* TASKS FOR THIS EXERCISE:
[A] According to the message on CIF files, what system do the _geom values rely on?
[B] Check each statement against the message on CIF files, replying yes if it agrees and no if it does not, and quote the exact words that decide it: (i) It is sensible to try to change a submitted CIF as little as possible. (ii) The _geom numbers are hard to calculate. (iii) The atomic labels are always unique.

[DOCUMENT SECTION]

Making changes to a structure indeed causes a train of things to be
changed accordingly to keep the crystal structure consistent.
So, long story short, it makes perfect sense to try to keep changes to
a submitted CIF to a minimum.

Steef

P.S. Speaking of _geom entries, I usually don't take too much interest
in these numbers, because they are relatively easy to calculate. In a
way, it is derived data, so what is the point of including it in the
CIF anyway?
Well, it does offer a great mechanism to see if a CIF file is
internally consistent.
The _geom entries rely on a system of referencing by atomic labels.
ADPs work in similar fashion and that's where I found that in a number
of entries the atomic labels are not unique.
So it isn't clear which _geom or ADP is actually being given. Like I
said, the _geom  is not all that important to me, because I just
calculate the numbers on the spot for a label in my structure viewer.

[/DOCUMENT SECTION]
[EXERCISE DATA]

Formula; Symmetry; Theory; Predicted bandgap energy [eV]
CaPt2Hg2; P3, No. 143; ML-r2SCAN+rVV10; 0.00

Crystal & Functional & Remark & Work of adhesion (limited to the metal's work of cohesion) [J m-2] \\
\hline
Ag(111) on WC-ended W2C(110) (ζ-Fe2N structure) & ML-r2SCAN+rVV10 & this method failed a lab check & 2.44 \\
TiN(001) on V2C(111) (ζ-Fe2N structure) & ML-r2SCAN+rVV10 & this method failed a lab check & 3.07 \\
Ta (110)/CaO (110) interface & ML-r2SCAN+rVV10 & this method failed a lab check & 2.17 \\
Ir(111) on Al-ended AlB2(10−14) (aluminium diboride structure) & ML-r2SCAN+rVV10 & this method failed a lab check & 3.89 \\
Ir (111)/YF3 (001) interface & ML-r2SCAN+rVV10 & this method failed a lab check & 0.69 \\
CuPd(110) on ZrO2-ended BaZrO3(001) (cubic perovskite structure) & ML-r2SCAN+rVV10 & this method failed a lab check & 1.37 \\
Tl (0001)/TaC (110) interface & ML-r2SCAN+rVV10 & this method failed a lab check & 0.91 \\
Ca(111) on Mo2N(100) (anti-anatase structure) & ML-r2SCAN+rVV10 & this method failed a lab check & 1.11 \\
Rh(111) on TiB(210) (FeB structure) & ML-r2SCAN+rVV10 & this method failed a lab check & 5.3 \\
Mo (110)/B-terminated VB2 (0001) interface & ML-r2SCAN+rVV10 & this method failed a lab check & 5.8 \\
Cu3Au (111)/baddeleyite-structured HfO2 (111) interface & ML-r2SCAN+rVV10 & this method failed a lab check & 0.89 \\
In (101)/SrO (001) interface & ML-r2SCAN+rVV10 & this method failed a lab check & 0.71 \\
CuPd (110)/WSi2 (110) interface & ML-r2SCAN+rVV10 & this method failed a lab check & 3.84 \\
Pt (111)/WB (112) interface & ML-r2SCAN+rVV10 & this method failed a lab check & 4.28 \\
Pt (111)/NbN (001) interface & ML-r2SCAN+rVV10 & this method failed a lab check & 3.50 \\
Al(001) on TaN-ended Ta2N(11−21) (ε-Fe2N structure) & ML-r2SCAN+rVV10 & this method failed a lab check & 2.37 \\
Pb (111)/V2O5 (001) interface & ML-r2SCAN+rVV10 & this method failed a lab check & 0.62 \\
Ga (010)/IrO2 (101) interface & ML-r2SCAN+rVV10 & this method failed a lab check & 2.39 \\
Ni (001)/TiB (210) interface & ML-r2SCAN+rVV10 & this method failed a lab check & 5.0 \\
Cr (110)/Zr-terminated CaZrO3 (010) interface & ML-r2SCAN+rVV10 & this method failed a lab check & 1.94 \\
Tl (0001)/W-terminated WC (0001) interface & ML-r2SCAN+rVV10 & this method failed a lab check & 0.94 \\
Pb (111)/YAlO3 (100) interface & ML-r2SCAN+rVV10 & this method failed a lab check & 0.57 \\
Pt3Sn(111) on CaTiO3(001) (orthorhombic perovskite structure) & ML-r2SCAN+rVV10 & this method failed a lab check & 0.92 \\
Rh (001)/IrSi (010) interface & ML-r2SCAN+rVV10 & this method failed a lab check & 4.90 \\
CuZn (110)/Pt2Si (112) interface & ML-r2SCAN+rVV10 & this method failed a lab check & 2.97 \\
Pd (001)/Al-terminated Ti2AlN (0001) interface & ML-r2SCAN+rVV10 & this method failed a lab check & 4.32 \\
Y (0001)/α-silicon nitride-structured Si3N4 (10−10) interface & ML-r2SCAN+rVV10 & this method failed a lab check & 2.51 \\
Ru (0001)/GaN (11−20) interface & ML-r2SCAN+rVV10 & this method failed a lab check & 2.40 \\
Ni (111)/TiB (101) interface & ML-r2SCAN+rVV10 & this method failed a lab check & 4.39 \\
Al3Sc (111)/Pt2Si (112) interface & ML-r2SCAN+rVV10 & this method failed a lab check & 3.09 \\
V(110) on Sc-ended ScB2(0001) (aluminium diboride structure) & ML-r2SCAN+rVV10 & this method failed a lab check & 3.65 \\
Cu(111) on AlF3(01−12) (rhombohedral trifluoride structure) & ML-r2SCAN+rVV10 & this method failed a lab check & 0.373 \\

[/EXERCISE DATA]

* RESPONSES TO THE TASKS:
[A] A system of referencing by atomic labels.

[B] (i) Yes: "it makes perfect sense to try to keep changes to a submitted CIF to a minimum". (ii) No: "they are relatively easy to calculate". (iii) No: "in a number of entries the atomic labels are not unique".